:: Work instruction A ::
Using the extract on the inverter power controller, answer these:
(i) Which two means may the power controller include?
(ii) What period is given for 50 Hz?
(iii) As what is the average of the total samples/readings preferably used for the next AC period of the inverter output?
:: Work instruction B ::
What stands inside each pair of round parentheses in the extract on the inverter power controller? List the contents of every pair in order, counting even a single letter.

**** Document extract

The use of this signal can then modify the shape and period of the
inverter AC drive signal(s). The power controller may include the
power control means and the inverter means.
[0117] One example of this method exploits the fact that there is
always an element, even if very small, of the external mains supply
AC component (50/60 Hz) within the DC power supplied to the
inverter. The method preferably includes reading/sampling this
signal and synchronising sampling periods to that period of the AC
component within the DC signal supplied to the inverter (10 ms for
50 Hz, 8.33 mS for 60 Hz). The method preferably then includes
taking multiple samples of the values of the inverter AC power
output signal properties (e.g. current values and/or voltage
values) for each period of the AC power output signal and storing
those samples as references. An average of the total
samples/readings taken within a whole AC period is preferably then
calculated for use as a temporal mean reference for the next AC
period of the inverter output.

********
**** The data

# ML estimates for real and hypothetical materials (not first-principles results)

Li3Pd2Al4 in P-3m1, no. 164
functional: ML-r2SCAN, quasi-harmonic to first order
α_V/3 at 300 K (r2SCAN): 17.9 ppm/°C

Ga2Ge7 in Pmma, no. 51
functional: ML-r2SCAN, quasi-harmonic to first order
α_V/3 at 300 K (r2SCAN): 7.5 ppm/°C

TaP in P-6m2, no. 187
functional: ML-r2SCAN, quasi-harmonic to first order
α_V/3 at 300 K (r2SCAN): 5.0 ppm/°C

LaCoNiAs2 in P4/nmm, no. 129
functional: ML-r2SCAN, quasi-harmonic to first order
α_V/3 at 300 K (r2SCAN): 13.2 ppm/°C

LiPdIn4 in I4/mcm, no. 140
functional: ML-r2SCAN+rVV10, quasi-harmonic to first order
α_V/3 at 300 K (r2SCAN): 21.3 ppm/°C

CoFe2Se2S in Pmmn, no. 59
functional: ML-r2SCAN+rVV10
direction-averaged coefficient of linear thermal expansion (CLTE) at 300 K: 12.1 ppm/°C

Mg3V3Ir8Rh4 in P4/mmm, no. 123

********

:: Expected output A ::
(i) The power control means and the inverter means.
(ii) 10 ms.
(iii) As a temporal mean reference.

:: Expected output B ::
- s
- 50/60 Hz
- 10 ms for 50 Hz, 8.33 mS for 60 Hz
- e.g. current values and/or voltage values